Wednesday, July 24, 2013

How To Grieve

It's funny how people around you either let you be, because they know every person grieves differently, or tell you what you need to do to grieve and get through your loss, because they are such an expert on how you are doing right now and know exactly how you're feeling. When I got my most recent tattoo, I received criticism from the likes of the second group, unfortunately.
March first I got a tattoo of an amethyst on the inside of my left arm. For one, it's my birth stone. But to me it's become more than that. The amethyst is a stone of healing to the mind, body and soul. And those three things have all been pretty much broken since we lost Korbin. So instead of wearing amethysts, why not tattoo one to carry with me forever? As long as I live, I will feel the pain in my heart from losing Korbin.
I got my amethyst on the inside of my left arm because of the idea that the left side is more closely connected to the heart, so maybe the blood flowing back to my heart will be 'healed' and then heal my broken heart. I know, I know. Sounds a little crazy, and like a bit of a stretch. But it's something I needed in my healing process, and I absolutely love my tattoo!

## Exercise brief
Answer these questions about the text on grieving above.
1. On what date did the writer get the amethyst tattoo?
2. According to the writer, which three things does the amethyst heal?
3. What idea about the left side led the writer to put the tattoo on the inside of the left arm?

## Input data
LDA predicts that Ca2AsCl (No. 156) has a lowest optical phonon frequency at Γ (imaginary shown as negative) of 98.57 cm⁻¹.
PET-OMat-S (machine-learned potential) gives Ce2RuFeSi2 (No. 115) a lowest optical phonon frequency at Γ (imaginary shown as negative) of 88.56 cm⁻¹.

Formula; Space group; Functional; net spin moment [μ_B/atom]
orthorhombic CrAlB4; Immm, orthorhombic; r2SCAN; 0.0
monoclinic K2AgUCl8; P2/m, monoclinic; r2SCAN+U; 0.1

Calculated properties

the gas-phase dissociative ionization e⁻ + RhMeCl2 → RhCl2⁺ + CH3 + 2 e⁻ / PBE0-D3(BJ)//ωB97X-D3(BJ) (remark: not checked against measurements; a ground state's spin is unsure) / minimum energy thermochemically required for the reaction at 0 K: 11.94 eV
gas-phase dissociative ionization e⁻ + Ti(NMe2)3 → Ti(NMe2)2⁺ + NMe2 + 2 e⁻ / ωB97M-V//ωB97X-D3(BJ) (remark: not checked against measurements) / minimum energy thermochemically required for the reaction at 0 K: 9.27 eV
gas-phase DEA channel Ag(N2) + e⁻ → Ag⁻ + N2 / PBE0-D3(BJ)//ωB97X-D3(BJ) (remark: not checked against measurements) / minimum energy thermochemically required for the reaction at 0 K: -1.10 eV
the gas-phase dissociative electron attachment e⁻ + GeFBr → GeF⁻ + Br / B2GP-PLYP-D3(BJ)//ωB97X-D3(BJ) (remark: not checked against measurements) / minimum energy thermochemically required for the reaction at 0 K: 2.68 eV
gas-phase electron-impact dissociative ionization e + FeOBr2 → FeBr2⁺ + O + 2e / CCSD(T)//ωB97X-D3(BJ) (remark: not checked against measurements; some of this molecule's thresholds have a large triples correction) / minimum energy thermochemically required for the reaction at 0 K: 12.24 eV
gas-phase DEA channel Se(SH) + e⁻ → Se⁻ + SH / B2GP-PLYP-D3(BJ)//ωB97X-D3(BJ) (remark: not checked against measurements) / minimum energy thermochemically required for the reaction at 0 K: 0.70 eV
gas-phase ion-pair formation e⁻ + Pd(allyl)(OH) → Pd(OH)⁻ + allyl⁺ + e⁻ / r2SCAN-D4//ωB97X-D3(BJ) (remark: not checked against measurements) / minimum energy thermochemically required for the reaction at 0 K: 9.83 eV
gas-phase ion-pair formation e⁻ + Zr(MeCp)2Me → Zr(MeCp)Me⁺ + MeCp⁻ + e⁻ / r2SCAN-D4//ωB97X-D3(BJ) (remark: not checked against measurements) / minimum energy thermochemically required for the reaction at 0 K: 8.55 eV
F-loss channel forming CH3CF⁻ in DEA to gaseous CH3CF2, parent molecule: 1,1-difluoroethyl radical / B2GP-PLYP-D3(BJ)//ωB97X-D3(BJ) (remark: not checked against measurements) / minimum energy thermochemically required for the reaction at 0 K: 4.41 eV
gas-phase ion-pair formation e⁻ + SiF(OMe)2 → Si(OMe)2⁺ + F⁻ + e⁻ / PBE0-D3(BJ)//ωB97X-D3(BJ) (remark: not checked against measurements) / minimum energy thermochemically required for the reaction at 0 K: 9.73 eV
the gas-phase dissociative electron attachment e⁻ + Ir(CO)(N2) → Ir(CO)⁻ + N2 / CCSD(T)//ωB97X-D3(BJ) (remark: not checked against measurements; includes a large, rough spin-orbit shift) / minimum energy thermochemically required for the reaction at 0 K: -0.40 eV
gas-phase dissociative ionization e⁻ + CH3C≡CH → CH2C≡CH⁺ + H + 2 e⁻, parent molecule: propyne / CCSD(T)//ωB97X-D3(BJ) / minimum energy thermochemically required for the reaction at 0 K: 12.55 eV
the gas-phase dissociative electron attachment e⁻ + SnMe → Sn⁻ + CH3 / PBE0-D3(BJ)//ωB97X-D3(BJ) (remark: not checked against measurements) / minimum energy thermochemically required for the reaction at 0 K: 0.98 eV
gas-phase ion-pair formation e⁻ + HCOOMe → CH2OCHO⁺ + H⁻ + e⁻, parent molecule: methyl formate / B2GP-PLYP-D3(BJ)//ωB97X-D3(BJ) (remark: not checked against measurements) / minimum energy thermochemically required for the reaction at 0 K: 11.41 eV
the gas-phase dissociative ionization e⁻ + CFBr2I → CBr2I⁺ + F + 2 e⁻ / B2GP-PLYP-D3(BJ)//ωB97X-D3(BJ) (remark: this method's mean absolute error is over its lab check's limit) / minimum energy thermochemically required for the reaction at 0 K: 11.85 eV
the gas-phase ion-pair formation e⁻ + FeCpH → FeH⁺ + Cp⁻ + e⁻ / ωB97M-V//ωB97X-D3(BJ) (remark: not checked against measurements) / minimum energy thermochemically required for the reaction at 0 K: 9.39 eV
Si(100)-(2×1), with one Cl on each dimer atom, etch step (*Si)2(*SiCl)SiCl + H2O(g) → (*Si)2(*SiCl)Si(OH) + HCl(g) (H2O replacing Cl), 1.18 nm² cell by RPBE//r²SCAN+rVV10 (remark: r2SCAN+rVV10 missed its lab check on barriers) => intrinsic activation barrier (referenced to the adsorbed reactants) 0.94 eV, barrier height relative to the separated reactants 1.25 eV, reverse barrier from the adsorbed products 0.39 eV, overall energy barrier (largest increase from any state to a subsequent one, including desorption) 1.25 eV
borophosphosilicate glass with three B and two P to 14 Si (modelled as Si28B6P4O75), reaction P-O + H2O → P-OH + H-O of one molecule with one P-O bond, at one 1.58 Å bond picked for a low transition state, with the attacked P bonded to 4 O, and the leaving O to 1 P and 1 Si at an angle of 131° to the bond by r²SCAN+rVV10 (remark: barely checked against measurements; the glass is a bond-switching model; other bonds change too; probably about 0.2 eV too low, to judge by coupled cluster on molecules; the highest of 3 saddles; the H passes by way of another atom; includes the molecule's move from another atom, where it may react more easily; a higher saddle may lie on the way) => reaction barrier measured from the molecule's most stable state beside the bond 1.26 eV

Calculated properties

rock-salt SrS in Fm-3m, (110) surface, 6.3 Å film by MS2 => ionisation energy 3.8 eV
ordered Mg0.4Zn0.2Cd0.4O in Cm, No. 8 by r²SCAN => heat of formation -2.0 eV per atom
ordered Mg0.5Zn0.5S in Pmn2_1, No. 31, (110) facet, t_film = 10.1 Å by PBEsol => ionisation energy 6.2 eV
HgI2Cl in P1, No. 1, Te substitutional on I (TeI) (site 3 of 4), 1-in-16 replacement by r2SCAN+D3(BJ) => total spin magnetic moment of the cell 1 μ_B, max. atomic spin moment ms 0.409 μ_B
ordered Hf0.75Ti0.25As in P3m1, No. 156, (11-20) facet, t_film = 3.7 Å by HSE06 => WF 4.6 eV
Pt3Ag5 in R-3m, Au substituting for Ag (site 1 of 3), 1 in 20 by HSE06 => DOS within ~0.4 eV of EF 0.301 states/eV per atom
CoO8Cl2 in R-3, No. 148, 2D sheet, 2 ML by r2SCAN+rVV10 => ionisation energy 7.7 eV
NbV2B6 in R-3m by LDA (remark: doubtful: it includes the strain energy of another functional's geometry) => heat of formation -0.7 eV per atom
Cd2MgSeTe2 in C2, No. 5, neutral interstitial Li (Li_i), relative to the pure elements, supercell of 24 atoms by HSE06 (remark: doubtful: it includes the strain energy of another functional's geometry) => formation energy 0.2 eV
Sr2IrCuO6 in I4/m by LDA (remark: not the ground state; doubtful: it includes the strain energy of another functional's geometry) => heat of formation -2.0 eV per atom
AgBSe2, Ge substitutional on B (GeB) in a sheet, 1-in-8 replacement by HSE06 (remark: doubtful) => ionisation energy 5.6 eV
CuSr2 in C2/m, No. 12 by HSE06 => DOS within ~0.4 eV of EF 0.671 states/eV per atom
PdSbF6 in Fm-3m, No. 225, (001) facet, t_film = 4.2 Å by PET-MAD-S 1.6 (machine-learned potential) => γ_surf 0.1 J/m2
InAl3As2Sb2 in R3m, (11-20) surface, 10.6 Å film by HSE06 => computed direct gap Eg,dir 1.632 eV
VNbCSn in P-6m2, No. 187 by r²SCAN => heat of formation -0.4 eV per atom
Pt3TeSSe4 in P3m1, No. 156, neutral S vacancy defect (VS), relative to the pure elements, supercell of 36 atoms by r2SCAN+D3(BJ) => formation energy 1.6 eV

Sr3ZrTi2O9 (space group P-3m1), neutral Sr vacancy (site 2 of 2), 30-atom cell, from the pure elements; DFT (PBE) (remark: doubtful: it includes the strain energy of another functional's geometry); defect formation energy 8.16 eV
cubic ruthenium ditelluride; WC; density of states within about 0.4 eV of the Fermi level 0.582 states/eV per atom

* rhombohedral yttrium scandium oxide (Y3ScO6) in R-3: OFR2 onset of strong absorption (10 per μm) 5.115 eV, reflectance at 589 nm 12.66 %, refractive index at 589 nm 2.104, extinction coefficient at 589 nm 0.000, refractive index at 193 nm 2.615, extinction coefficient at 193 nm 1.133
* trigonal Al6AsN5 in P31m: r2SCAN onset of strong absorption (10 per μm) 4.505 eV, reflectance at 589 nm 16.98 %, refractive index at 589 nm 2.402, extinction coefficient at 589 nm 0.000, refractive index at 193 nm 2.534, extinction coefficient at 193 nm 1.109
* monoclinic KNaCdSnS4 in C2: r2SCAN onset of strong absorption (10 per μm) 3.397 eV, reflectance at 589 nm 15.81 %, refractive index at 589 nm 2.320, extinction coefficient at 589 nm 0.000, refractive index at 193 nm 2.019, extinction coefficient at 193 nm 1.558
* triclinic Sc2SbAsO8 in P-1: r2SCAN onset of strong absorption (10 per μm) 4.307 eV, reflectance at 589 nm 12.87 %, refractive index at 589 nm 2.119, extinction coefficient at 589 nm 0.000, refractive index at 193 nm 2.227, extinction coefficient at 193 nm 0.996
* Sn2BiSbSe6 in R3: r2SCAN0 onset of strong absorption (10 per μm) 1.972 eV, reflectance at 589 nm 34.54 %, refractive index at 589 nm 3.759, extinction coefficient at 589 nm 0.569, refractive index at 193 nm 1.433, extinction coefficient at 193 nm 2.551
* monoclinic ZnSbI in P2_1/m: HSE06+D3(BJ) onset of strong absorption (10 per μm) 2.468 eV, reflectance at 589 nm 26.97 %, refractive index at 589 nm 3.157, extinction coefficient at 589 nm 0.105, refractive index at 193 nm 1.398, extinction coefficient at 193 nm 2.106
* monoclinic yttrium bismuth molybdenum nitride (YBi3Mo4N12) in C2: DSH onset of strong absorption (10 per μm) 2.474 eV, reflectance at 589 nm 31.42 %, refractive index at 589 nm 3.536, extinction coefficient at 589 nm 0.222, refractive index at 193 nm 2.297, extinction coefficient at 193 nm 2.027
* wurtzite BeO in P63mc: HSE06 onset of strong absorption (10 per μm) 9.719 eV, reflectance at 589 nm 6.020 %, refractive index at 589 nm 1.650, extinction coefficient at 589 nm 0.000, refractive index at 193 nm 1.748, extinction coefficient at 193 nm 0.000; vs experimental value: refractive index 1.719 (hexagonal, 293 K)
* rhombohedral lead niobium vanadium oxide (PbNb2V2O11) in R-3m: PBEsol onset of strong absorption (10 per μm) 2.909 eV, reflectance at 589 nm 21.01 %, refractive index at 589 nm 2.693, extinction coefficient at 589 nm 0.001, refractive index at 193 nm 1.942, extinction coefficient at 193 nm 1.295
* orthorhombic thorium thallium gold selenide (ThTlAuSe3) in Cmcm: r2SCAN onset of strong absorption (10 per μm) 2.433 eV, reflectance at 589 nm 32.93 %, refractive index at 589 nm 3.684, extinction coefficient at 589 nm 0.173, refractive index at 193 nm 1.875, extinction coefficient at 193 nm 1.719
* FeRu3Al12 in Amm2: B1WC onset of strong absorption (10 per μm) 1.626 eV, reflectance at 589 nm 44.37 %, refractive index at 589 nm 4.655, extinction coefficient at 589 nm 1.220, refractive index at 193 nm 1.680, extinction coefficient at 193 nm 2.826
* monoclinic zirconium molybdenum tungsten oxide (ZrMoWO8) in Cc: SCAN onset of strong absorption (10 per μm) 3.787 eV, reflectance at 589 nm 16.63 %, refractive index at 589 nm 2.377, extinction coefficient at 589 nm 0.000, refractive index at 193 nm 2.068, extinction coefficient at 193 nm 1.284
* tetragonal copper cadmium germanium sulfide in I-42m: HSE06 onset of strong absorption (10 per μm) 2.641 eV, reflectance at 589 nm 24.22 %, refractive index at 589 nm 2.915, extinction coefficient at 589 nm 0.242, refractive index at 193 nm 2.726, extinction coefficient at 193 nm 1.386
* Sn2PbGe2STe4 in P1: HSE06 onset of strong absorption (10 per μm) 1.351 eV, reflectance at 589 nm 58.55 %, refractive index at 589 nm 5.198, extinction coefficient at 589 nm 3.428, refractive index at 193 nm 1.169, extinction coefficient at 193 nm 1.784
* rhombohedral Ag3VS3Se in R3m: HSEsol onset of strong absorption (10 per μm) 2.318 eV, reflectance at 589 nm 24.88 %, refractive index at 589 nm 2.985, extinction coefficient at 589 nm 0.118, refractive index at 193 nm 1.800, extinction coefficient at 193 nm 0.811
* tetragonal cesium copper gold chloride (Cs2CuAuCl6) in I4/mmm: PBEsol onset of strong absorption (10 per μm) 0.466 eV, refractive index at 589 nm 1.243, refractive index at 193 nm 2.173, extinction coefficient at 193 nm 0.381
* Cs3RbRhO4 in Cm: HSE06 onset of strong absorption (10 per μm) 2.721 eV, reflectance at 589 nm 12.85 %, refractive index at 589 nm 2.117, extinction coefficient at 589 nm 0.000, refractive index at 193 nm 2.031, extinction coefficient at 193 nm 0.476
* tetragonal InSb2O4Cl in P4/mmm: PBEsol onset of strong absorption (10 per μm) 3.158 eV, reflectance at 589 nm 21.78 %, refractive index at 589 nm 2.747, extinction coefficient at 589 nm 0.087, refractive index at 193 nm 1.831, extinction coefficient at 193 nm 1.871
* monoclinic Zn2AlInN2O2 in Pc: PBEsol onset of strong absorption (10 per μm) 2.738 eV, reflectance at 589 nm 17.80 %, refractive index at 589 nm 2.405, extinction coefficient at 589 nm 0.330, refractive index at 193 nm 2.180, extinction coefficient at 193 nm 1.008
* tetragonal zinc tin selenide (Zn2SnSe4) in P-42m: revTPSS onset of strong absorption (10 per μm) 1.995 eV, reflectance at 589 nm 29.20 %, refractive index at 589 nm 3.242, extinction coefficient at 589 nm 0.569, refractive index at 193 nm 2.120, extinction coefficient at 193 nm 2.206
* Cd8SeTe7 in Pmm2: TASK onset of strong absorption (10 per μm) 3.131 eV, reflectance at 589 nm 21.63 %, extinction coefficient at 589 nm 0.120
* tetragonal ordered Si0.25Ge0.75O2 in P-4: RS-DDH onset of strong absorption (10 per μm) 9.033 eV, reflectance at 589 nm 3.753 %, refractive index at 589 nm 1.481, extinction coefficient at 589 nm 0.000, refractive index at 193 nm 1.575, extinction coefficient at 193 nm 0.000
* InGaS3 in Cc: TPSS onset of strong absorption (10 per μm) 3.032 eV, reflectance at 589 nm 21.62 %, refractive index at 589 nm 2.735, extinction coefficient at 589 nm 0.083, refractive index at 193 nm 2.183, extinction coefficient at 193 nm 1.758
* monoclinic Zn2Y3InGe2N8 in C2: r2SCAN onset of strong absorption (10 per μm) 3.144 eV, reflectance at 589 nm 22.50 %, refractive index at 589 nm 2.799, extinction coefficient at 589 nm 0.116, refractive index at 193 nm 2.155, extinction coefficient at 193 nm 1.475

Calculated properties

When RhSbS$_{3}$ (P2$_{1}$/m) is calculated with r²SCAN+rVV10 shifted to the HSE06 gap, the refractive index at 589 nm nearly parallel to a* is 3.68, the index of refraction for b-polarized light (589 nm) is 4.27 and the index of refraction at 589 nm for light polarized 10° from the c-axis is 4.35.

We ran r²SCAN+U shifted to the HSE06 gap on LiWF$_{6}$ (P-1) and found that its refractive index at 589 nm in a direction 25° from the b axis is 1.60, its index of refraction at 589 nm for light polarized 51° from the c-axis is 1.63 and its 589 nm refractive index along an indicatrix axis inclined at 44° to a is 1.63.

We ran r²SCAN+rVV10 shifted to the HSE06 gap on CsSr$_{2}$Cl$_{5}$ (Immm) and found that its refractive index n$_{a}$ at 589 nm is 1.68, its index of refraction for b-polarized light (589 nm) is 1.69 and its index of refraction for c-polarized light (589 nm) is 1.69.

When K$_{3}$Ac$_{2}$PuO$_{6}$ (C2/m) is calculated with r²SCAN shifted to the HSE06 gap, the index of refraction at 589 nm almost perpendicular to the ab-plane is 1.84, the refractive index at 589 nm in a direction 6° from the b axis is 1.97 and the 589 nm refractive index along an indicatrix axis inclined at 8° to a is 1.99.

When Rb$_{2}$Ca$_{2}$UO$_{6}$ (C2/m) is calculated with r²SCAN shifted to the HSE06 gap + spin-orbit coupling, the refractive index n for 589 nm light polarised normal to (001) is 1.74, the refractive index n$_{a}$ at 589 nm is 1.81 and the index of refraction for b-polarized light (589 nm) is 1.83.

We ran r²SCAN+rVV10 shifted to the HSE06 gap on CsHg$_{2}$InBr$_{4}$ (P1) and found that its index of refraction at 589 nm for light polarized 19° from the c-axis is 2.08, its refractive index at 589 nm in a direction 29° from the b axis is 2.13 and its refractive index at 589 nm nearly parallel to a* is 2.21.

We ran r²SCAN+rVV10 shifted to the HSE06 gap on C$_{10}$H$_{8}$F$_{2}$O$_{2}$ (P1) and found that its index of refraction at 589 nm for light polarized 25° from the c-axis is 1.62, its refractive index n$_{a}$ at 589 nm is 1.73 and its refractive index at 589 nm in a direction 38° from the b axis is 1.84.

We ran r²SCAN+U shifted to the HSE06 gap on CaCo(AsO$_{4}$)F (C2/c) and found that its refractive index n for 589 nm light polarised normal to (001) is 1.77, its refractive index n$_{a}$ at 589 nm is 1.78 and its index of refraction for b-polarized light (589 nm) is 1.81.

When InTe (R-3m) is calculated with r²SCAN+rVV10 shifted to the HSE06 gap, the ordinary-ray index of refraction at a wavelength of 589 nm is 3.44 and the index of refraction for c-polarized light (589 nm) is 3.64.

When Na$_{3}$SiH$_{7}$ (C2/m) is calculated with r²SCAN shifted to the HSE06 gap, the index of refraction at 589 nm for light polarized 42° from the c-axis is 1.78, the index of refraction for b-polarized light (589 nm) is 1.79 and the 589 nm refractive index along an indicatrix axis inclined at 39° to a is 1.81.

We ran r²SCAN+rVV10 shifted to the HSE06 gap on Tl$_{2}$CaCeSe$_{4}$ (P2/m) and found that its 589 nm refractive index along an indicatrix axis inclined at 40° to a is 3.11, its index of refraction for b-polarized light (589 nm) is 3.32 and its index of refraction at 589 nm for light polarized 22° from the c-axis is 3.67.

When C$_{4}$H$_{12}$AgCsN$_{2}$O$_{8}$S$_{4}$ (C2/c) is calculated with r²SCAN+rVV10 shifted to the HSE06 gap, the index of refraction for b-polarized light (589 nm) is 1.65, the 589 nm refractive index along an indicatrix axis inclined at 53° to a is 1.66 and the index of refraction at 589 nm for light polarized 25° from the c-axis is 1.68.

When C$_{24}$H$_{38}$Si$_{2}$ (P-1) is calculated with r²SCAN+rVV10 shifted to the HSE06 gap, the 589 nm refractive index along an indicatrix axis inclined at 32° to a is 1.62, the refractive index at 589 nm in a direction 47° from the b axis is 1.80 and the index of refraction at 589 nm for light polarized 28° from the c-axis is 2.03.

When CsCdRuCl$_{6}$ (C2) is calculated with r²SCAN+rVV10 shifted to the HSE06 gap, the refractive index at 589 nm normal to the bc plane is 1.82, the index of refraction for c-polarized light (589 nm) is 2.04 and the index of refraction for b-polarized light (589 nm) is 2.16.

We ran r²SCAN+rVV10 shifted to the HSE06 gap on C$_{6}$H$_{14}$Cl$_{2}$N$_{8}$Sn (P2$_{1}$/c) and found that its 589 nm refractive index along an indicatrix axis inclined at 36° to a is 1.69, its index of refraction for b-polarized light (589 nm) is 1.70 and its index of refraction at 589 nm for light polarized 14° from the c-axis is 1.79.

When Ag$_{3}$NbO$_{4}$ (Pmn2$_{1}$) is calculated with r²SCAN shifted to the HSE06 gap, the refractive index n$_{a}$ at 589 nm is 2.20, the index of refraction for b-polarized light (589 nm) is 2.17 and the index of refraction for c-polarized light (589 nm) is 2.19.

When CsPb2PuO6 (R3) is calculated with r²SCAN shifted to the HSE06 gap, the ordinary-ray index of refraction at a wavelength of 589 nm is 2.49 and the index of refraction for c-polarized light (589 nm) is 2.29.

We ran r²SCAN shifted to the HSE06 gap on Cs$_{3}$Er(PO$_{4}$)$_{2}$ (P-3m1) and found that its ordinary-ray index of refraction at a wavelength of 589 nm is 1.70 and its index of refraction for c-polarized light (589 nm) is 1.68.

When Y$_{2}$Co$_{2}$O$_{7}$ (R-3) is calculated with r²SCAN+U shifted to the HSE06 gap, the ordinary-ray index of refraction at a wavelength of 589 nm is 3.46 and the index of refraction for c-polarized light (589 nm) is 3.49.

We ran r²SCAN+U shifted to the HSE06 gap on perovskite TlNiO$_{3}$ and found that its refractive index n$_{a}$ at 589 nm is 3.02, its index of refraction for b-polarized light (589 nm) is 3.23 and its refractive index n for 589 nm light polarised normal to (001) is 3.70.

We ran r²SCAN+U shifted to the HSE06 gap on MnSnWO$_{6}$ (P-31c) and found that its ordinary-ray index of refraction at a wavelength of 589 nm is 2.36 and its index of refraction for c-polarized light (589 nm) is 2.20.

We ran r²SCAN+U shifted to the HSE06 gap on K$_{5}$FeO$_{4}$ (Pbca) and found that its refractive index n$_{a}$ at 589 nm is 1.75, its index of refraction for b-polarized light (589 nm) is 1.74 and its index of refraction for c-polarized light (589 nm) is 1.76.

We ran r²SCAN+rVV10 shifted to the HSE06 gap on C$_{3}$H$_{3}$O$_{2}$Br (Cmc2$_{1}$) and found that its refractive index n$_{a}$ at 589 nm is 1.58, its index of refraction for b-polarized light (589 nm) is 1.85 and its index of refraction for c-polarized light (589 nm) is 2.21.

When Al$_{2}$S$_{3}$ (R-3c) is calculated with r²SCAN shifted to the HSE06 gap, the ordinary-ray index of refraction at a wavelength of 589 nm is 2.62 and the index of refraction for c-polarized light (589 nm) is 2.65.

## Task solution
1. The writer got the tattoo on March first.
2. According to the writer, the amethyst heals the mind, body and soul.
3. It was the idea that the left side is more closely connected to the heart.